● WORK TO COMPLETE
Among the entries below, find the lines holding "distance" and copy them.

Stored data entries:
■ ■ ■ ■ ■ ■ ■
Computed values

SevenNet-0 (machine-learned potential) run on ZrSiC₂ [P3m1, #156] (remark: doubtful: the cell is unstable against strain in DFT) finished: elastic constant C44 = 36.30 GPa, Poisson's ratio (Hill average) = 0.362, longitudinal speed of sound in a polycrystal = 7.906 km/s, transverse speed of sound in a polycrystal = 3.678 km/s, elastic Debye temperature = 519.9 K
PET-OMat-S (machine-learned potential) run on Au2Ni3Sn2 [C2/m], +0.75% uniaxial strain along [001] finished: energy relative to the unstrained cell = 0.272 meV/atom, uniaxial stress, positive in tension = 0.663 GPa
PBEsol run on zinc-blende InSb [F-43m], +2.4% uniaxial strain along [111] finished: volume = 35 Å³ per atom; vs experiment: unstrained InSb (F-43m): volume 33.98 Å³/atom (diffraction)
LDA run on rock-salt ZrN [Fm-3m] finished: bulk modulus = 288 GPa; vs experiment: bulk modulus 216 GPa (single crystal, from measured single-crystal elastic constants)
PBEsol run on ordered W₀.₆Mo₀.₄Si₂ [C2/m, #12], +0.5% [001] uniaxial strain finished: lattice constant a = 8.444 Å, lattice constant b = 3.195 Å, lattice constant c = 15.08 Å, density = 8.471 g/cm³, mean distance to the nearest neighbour = 2.590 Å, shortest distance from Si to its first shell of neighbours = 2.579 Å
r2SCAN run on OsReV₂O₈ [P2₁/m, #11] finished: magnetic moment = 0.2 μB per atom
PBE0@PBE run on GeSi7C8 [P3m1], -1% uniaxial strain along [0001] finished: computed smallest direct gap = 5.054 eV
LDA run on ordered KTa₀.₅Nb₀.₅O₃ [R3̄m, #166] (remark: doubtful) finished: hole mass (harmonic mean over directions) = 1.417 m_e
PBEsol run on GaNaK₂As₂ [Ibam, #72] (remark: doubtful) finished: static dielectric constant = 14
PBE+U run on Cr₂TiLi₆F₁₈ [P3̄m1, #164] finished: lattice constant a = 8.711 Å, lattice constant c = 4.492 Å
r2SCAN run on γ′-Co₃Nb finished: bulk modulus = 257 GPa
PBE run on ordered Ga₀.₂₅Al₀.₇₅N [P4̄3m, #215], (001) biaxial strain, ε = +1.6% finished: mean electronic relative permittivity = 4.900, long-wavelength refractive index (mean over directions) = 2.214, birefringence (extraordinary less ordinary index) = 0.000
PBEsol run on NbP [I4₁md, #109], -1.6% [110] uniaxial strain finished: energy relative to the unstrained cell = 5.015 meV/atom, uniaxial stress, positive in tension = -6.386 GPa
PBE run on MoNb₂ZrN₄ [Cm, #8] finished: lattice constant a = 12.73 Å, lattice constant b = 2.966 Å, lattice constant c = 5.109 Å, density = 8.054 g/cm³, mean distance to the nearest neighbour = 2.219 Å, β of the conventional cell = 113.5 °
MACE-MPA-0+D3(BJ) (machine-learned potential) run on ordered Ga₀.₈Al₀.₂As [I4̄m2, #119] finished: shear modulus (Hill average) = 36.42 GPa, Young's modulus (Hill average) = 94.35 GPa, Poisson's ratio (Hill average) = 0.295, Vickers hardness (empirical estimate) = 5.500 GPa, longitudinal speed of sound in a polycrystal = 5.032 km/s, transverse speed of sound in a polycrystal = 2.713 km/s
PBE run on AlTa₃C₂ MAX phase, -2.25% biaxial strain in (0001), no Poisson relaxation finished: density of states within about 0.4 eV of the Fermi level = 0.155 states/eV per atom, energy relative to the unstrained cell = 25.75 meV/atom, mean in-plane stress, positive in tension = -14.40 GPa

Within ωB97M-V//ωB97X-D3(BJ), gaseous RhCp(NMe3) (name: (cyclopentadienyl)(trimethylamine)rhodium) is found to have a ΔE_elec(singlet − triplet) of 0.23 eV.
Within r2SCAN-D4//ωB97X-D3(BJ), gaseous Ir(NMe2)2⁺ (triplet, cation of: bis(dimethylamido)iridium) (remark: the singlet is spin-contaminated, so the true gap is probably about twice this; a ground state's spin is unsure) is found to have a ΔE_elec(singlet − triplet) of 0.09 eV.
gaseous MoF2(NH2)⁻ (triplet, anion of: amidodifluoromolybdenum) was studied in ωB97M-V//ωB97X-D3(BJ) (remark: the singlet is spin-contaminated, so the true gap is probably about twice this; a ground state's spin is unsure), where its ΔE_elec(singlet − triplet) equals 0.32 eV.
Within r2SCAN-D4//ωB97X-D3(BJ), gaseous TiH⁻ (triplet, anion of: titanium monohydride) (remark: the singlet is spin-contaminated, so the true gap is probably about twice this) is found to have a ΔE_elec(singlet − triplet) of 0.57 eV.
gaseous IrMeF2 (name: difluoro(methyl)iridium) was studied in PBE0-D3(BJ)//ωB97X-D3(BJ) (remark: the singlet is spin-contaminated, so the true gap is probably about twice this), where its ΔE_elec(singlet − triplet) equals 0.35 eV.
Within PBE0-D3(BJ)//ωB97X-D3(BJ), gaseous MoF4(NH2)⁻ (triplet, anion of: amidotetrafluoromolybdenum) (remark: the singlet is spin-contaminated, so the true gap is probably about twice this) is found to have a ΔE_elec(singlet − triplet) of 0.33 eV.
gaseous PdOF⁻ (triplet, anion of: fluorooxopalladium) was studied in r2SCAN-D4//ωB97X-D3(BJ) (remark: the singlet is spin-contaminated, so the true gap is probably about twice this), where its ΔE_elec(singlet − triplet) equals 0.34 eV.
Within PBE0-D3(BJ)//ωB97X-D3(BJ), gaseous Nb(NEt2)2⁻ (triplet, anion of: bis(diethylamido)niobium) (remark: the singlet is spin-contaminated, so the true gap is probably about twice this) is found to have a ΔE_elec(singlet − triplet) of 0.29 eV.
gaseous TiCpCl (name: chloro(cyclopentadienyl)titanium) was studied in ωB97M-V//ωB97X-D3(BJ) (remark: the singlet is spin-contaminated, so the true gap is probably about twice this), where its ΔE_elec(singlet − triplet) equals 0.31 eV.
Within PBE0-D3(BJ)//ωB97X-D3(BJ), gaseous RhCl(NH2)⁻ (triplet, anion of: amidochlororhodium) (remark: the singlet is spin-contaminated, so the true gap is probably about twice this) is found to have a ΔE_elec(singlet − triplet) of 0.26 eV.
Within B2GP-PLYP-D3(BJ)//ωB97X-D3(BJ), gaseous V(OH)4⁻ (triplet, anion of: tetrahydroxovanadium) (remark: the singlet is spin-contaminated, so the true gap is probably about twice this) is found to have a ΔE_elec(singlet − triplet) of 0.61 eV.
gaseous ReI4⁺ (triplet, cation of: rhenium tetraiodide) was studied in r2SCAN-D4//ωB97X-D3(BJ) (remark: the singlet is spin-contaminated, so the true gap is probably about twice this), where its ΔE_elec(singlet − triplet) equals 0.27 eV.
Within B2GP-PLYP-D3(BJ)//ωB97X-D3(BJ), gaseous Bi(NMe2) (name: (dimethylamido)bismuth) (remark: the singlet is spin-contaminated, so the true gap may differ much; a ground state's spin is unsure) is found to have a ΔE_elec(singlet − triplet) of 0.17 eV.
gaseous WOBr3⁻ (triplet, anion of: tribromooxotungsten) was studied in PBE0-D3(BJ)//ωB97X-D3(BJ) (remark: the singlet is spin-contaminated, so the true gap is probably about twice this), where its ΔE_elec(singlet − triplet) equals 0.27 eV.
Within PBE0-D3(BJ)//ωB97X-D3(BJ), gaseous Ir(OMe) (name: methoxoiridium) (remark: the singlet is spin-contaminated, so the true gap is probably about twice this) is found to have a ΔE_elec(singlet − triplet) of 0.24 eV.
Within B2GP-PLYP-D3(BJ)//ωB97X-D3(BJ), gaseous Co(allyl)(CO) (name: (allyl)(carbonyl)cobalt) (remark: the singlet is spin-contaminated, so the true gap is probably about twice this) is found to have a ΔE_elec(singlet − triplet) of 0.50 eV.
gaseous Sn(SH)⁻ (triplet, anion of: (sulfanyl)tin) was studied in B2GP-PLYP-D3(BJ)//ωB97X-D3(BJ) (remark: the singlet is spin-contaminated, so the true gap is probably about twice this), where its ΔE_elec(singlet − triplet) equals 0.20 eV.
Within r2SCAN-D4//ωB97X-D3(BJ), gaseous CoH(CO)2 (name: dicarbonylhydridocobalt) (remark: the singlet is spin-contaminated, so the true gap may differ much) is found to have a ΔE_elec(singlet − triplet) of 0.23 eV.
gaseous B(vinyl)2⁻ (triplet, anion of: divinylboron) was studied in PBE0-D3(BJ)//ωB97X-D3(BJ) (remark: the singlet is spin-contaminated, so the true gap is probably about twice this), where its ΔE_elec(singlet − triplet) equals 0.10 eV.
Within PBE0-D3(BJ)//ωB97X-D3(BJ), gaseous GeN⁺ (triplet, cation of: germanium mononitride) (remark: the singlet is spin-contaminated, so the true gap is probably about twice this) is found to have a ΔE_elec(singlet − triplet) of 0.49 eV.
Within B2GP-PLYP-D3(BJ)//ωB97X-D3(BJ), gaseous TaMe2⁺ (triplet, cation of: dimethyltantalum) (remark: the singlet is spin-contaminated, so the true gap is probably about twice this) is found to have a ΔE_elec(singlet − triplet) of 0.14 eV.
Within r2SCAN-D4//ωB97X-D3(BJ), gaseous IrCp(NCMe) (name: (acetonitrile)(cyclopentadienyl)iridium) (remark: the singlet is spin-contaminated, so the true gap is probably about twice this) is found to have a ΔE_elec(singlet − triplet) of 0.22 eV.
gaseous Mo(NtBu)(NH2)⁺ (triplet, cation of: amido(tert-butylimido)molybdenum) was studied in r2SCAN-D4//ωB97X-D3(BJ) (remark: the singlet is spin-contaminated, so the true gap is probably about twice this), where its ΔE_elec(singlet − triplet) equals 0.32 eV.
Within r2SCAN-D4//ωB97X-D3(BJ), gaseous CrO2 (name: chromium dioxide) (remark: the singlet is spin-contaminated, so the true gap is probably about twice this) is found to have a ΔE_elec(singlet − triplet) of 0.21 eV.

Calculated properties

[r²SCAN] MgPd3PbSe2 [R-3m]: magnetization M = 0.00 Bohr magnetons per atom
First-principles data

With r²SCAN, we obtain for ordered Nb2W0.5Mo2.5 (P4/mmm) a ratio of absorption cross-section to particle volume for a small sphere suspended in water at wavelengths of 400 to 700 nm of 11 μm²/μm³ and a ratio of absorption cross-section to particle volume for a small sphere suspended in water at wavelengths of 700 to 1350 nm of 3.8 μm²/μm³.
Calculations on YGaSn (I41md) with r²SCAN yield a ratio of absorption cross-section to particle volume for a small sphere suspended in water at wavelengths of 400 to 700 nm of 15 μm²/μm³ and a ratio of absorption cross-section to particle volume for a small sphere suspended in water at wavelengths of 700 to 1350 nm of 5.1 μm²/μm³.
Calculations on Mn4ZnAlC2 (P-6m2) with r²SCAN yield a ratio of absorption cross-section to particle volume for a small sphere suspended in water at wavelengths of 400 to 700 nm of 14 μm²/μm³ and a ratio of absorption cross-section to particle volume for a small sphere suspended in water at wavelengths of 700 to 1350 nm of 5.3 μm²/μm³.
■ ■ ■ ■ ■ ■ ■
● EXERCISE SOLUTION
PBEsol run on ordered W₀.₆Mo₀.₄Si₂ [C2/m, #12], +0.5% [001] uniaxial strain finished: lattice constant a = 8.444 Å, lattice constant b = 3.195 Å, lattice constant c = 15.08 Å, density = 8.471 g/cm³, mean distance to the nearest neighbour = 2.590 Å, shortest distance from Si to its first shell of neighbours = 2.579 Å
PBE run on MoNb₂ZrN₄ [Cm, #8] finished: lattice constant a = 12.73 Å, lattice constant b = 2.966 Å, lattice constant c = 5.109 Å, density = 8.054 g/cm³, mean distance to the nearest neighbour = 2.219 Å, β of the conventional cell = 113.5 °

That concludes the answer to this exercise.